• **Exercise**: Your reply should be the full listing, copied exactly.

• **Recorded data**:
++++++++
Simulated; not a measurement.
{"formula": "CsAgCdBr4", "space_group": "P2_1/m", "property": "band gap", "method": {"name": "HSE06, without phonons or spin–orbit coupling, but for the values that name the coupling", "program": "dft", "known_error": "In our tests on 80 compounds of Cu or Ag, HSE06 missed the measured gap by 0.35 eV on average, and was usually too narrow."}, "notes": ["Coordinates of k are in the reciprocal axes of the conventional cell."], "structure": {"cell": {"a": 6.621, "b": 7.529, "c": 9.681, "beta": 105.66}, "sites": [["Cs", "2e", 0.2406, 0.25, 0.0618], ["Ag", "2e", 0.1387, 0.25, 0.511], ["Cd", "2e", 0.7823, 0.25, 0.6685], ["Br", "2e", 0.4959, 0.25, 0.4309], ["Br", "2e", 0.6684, 0.25, 0.9042], ["Br", "4f", 0.0719, -0.0045, 0.7096]], "relaxed_in": "r²SCAN+rVV10", "starting_structure": "a calculated one from the Alexandria database"}, "values": {"band_gap_eV": 3.31, "gap_type": "indirect, but nearly direct", "valence_top_at": "zone-boundary point k = (0, 0, 0.5)", "conduction_bottom_at": "Γ", "least_direct_gap_eV": 3.34, "least_direct_gap_at": "Γ", "band_gap_with_spin_orbit_eV": 3.3}, "ground_state": {"method": "r²SCAN+rVV10", "program": "dft", "energy_above_hull_meV_per_atom": 59, "band_gap_eV": 2.52, "magnetic_order": "none"}, "notes_on_the_results": {"notes": ["The gap with spin–orbit coupling is HSE06's, less the 0.01 eV that the coupling takes from the gap in r²SCAN on this structure."]}, "run_times": {"this_property": ["HSE06 single point with band energies (14 atoms, 24 k-points, bands at 3 k-points): 16 s on 16 vCPUs (AMD EPYC).", "r²SCAN single point (14 atoms, 24 k-points): 21 s on 4 vCPUs (Intel Xeon).", "r²SCAN single point (14 atoms, 90 k-points): 7 s on 16 vCPUs (AMD EPYC).", "r²SCAN single point with band energies (14 atoms, 24 k-points, bands at 76 k-points): 21 s on 16 vCPUs (Intel Xeon).", "r²SCAN single point with band energies (14 atoms, 24 k-points, bands at 10 k-points): 23 s on 4 vCPUs (Intel Xeon).", "r²SCAN+SOC single point with band energies (14 atoms, 24 k-points, with a search for the band edges over many further k-points): 23 s on 16 vCPUs (Intel Xeon).", "Together these used 21 vCPU-minutes.", "Of these, the runs added for a study of the band edges with spin–orbit coupling (methods run: r²SCAN, r²SCAN+SOC) used 17 vCPU-minutes.", "A calculation may also rest on runs that weren't added for it."]}}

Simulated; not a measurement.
{"formula": "Y3PbC", "space_group": "Pm-3m", "property": "Bader charges", "method": {"name": "r²SCAN, with Bader's analysis of the density", "program": "our DFT code", "known_error": "In our tests on over 100 crystals, our DFT code's and VASP's mean charges of an element differed by 0.01 e in the median, and by about 0.3 e at most, in perchlorates, where our DFT code's match a calculation with all the electrons."}, "notes": ["A Bader charge is not an oxidation state: in a salt it's usually smaller, and in an alloy it also counts how the atoms share the space.", "Our own script averages the atoms' charges, and gives any maximum of the density on a bond between two like atoms of a non-metal or metalloid to those atoms.", "Electrons between the atoms, as in an electride, count as an atom's unless the density has a maximum there.", "The values leave out spin–orbit coupling."], "values": {"mean_charges_e": {"Y": 1.56, "Pb": -2.26, "C": -2.42}, "mean_basin_volumes_Å3": {"Y": 17.3, "Pb": 46.7, "C": 19.7}}, "structure": {"cell": {"a": 4.908}, "sites": [["Y", "3c", 0, 0.5, 0.5], ["Pb", "1a", 0, 0, 0], ["C", "1b", 0.5, 0.5, 0.5]], "relaxed_in": "r²SCAN", "starting_structure": "a calculated one from the Materials Project"}, "ground_state": {"method": "r²SCAN", "program": "our DFT code", "energy_above_hull_meV_per_atom": 0, "magnetic_order": "none"}, "run_times": {"this_property": ["Our DFT code, r²SCAN single point with Bader charges (5 atoms, 686 k-points): 5 s on 4 vCPUs (AMD EPYC)."]}}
++++++++
• **Exercise result**:
Simulated; not a measurement.
{"formula": "CsAgCdBr4", "space_group": "P2_1/m", "property": "band gap", "method": {"name": "HSE06, without phonons or spin–orbit coupling, but for the values that name the coupling", "program": "dft", "known_error": "In our tests on 80 compounds of Cu or Ag, HSE06 missed the measured gap by 0.35 eV on average, and was usually too narrow."}, "notes": ["Coordinates of k are in the reciprocal axes of the conventional cell."], "structure": {"cell": {"a": 6.621, "b": 7.529, "c": 9.681, "beta": 105.66}, "sites": [["Cs", "2e", 0.2406, 0.25, 0.0618], ["Ag", "2e", 0.1387, 0.25, 0.511], ["Cd", "2e", 0.7823, 0.25, 0.6685], ["Br", "2e", 0.4959, 0.25, 0.4309], ["Br", "2e", 0.6684, 0.25, 0.9042], ["Br", "4f", 0.0719, -0.0045, 0.7096]], "relaxed_in": "r²SCAN+rVV10", "starting_structure": "a calculated one from the Alexandria database"}, "values": {"band_gap_eV": 3.31, "gap_type": "indirect, but nearly direct", "valence_top_at": "zone-boundary point k = (0, 0, 0.5)", "conduction_bottom_at": "Γ", "least_direct_gap_eV": 3.34, "least_direct_gap_at": "Γ", "band_gap_with_spin_orbit_eV": 3.3}, "ground_state": {"method": "r²SCAN+rVV10", "program": "dft", "energy_above_hull_meV_per_atom": 59, "band_gap_eV": 2.52, "magnetic_order": "none"}, "notes_on_the_results": {"notes": ["The gap with spin–orbit coupling is HSE06's, less the 0.01 eV that the coupling takes from the gap in r²SCAN on this structure."]}, "run_times": {"this_property": ["HSE06 single point with band energies (14 atoms, 24 k-points, bands at 3 k-points): 16 s on 16 vCPUs (AMD EPYC).", "r²SCAN single point (14 atoms, 24 k-points): 21 s on 4 vCPUs (Intel Xeon).", "r²SCAN single point (14 atoms, 90 k-points): 7 s on 16 vCPUs (AMD EPYC).", "r²SCAN single point with band energies (14 atoms, 24 k-points, bands at 76 k-points): 21 s on 16 vCPUs (Intel Xeon).", "r²SCAN single point with band energies (14 atoms, 24 k-points, bands at 10 k-points): 23 s on 4 vCPUs (Intel Xeon).", "r²SCAN+SOC single point with band energies (14 atoms, 24 k-points, with a search for the band edges over many further k-points): 23 s on 16 vCPUs (Intel Xeon).", "Together these used 21 vCPU-minutes.", "Of these, the runs added for a study of the band edges with spin–orbit coupling (methods run: r²SCAN, r²SCAN+SOC) used 17 vCPU-minutes.", "A calculation may also rest on runs that weren't added for it."]}}

Simulated; not a measurement.
{"formula": "Y3PbC", "space_group": "Pm-3m", "property": "Bader charges", "method": {"name": "r²SCAN, with Bader's analysis of the density", "program": "our DFT code", "known_error": "In our tests on over 100 crystals, our DFT code's and VASP's mean charges of an element differed by 0.01 e in the median, and by about 0.3 e at most, in perchlorates, where our DFT code's match a calculation with all the electrons."}, "notes": ["A Bader charge is not an oxidation state: in a salt it's usually smaller, and in an alloy it also counts how the atoms share the space.", "Our own script averages the atoms' charges, and gives any maximum of the density on a bond between two like atoms of a non-metal or metalloid to those atoms.", "Electrons between the atoms, as in an electride, count as an atom's unless the density has a maximum there.", "The values leave out spin–orbit coupling."], "values": {"mean_charges_e": {"Y": 1.56, "Pb": -2.26, "C": -2.42}, "mean_basin_volumes_Å3": {"Y": 17.3, "Pb": 46.7, "C": 19.7}}, "structure": {"cell": {"a": 4.908}, "sites": [["Y", "3c", 0, 0.5, 0.5], ["Pb", "1a", 0, 0, 0], ["C", "1b", 0.5, 0.5, 0.5]], "relaxed_in": "r²SCAN", "starting_structure": "a calculated one from the Materials Project"}, "ground_state": {"method": "r²SCAN", "program": "our DFT code", "energy_above_hull_meV_per_atom": 0, "magnetic_order": "none"}, "run_times": {"this_property": ["Our DFT code, r²SCAN single point with Bader charges (5 atoms, 686 k-points): 5 s on 4 vCPUs (AMD EPYC)."]}}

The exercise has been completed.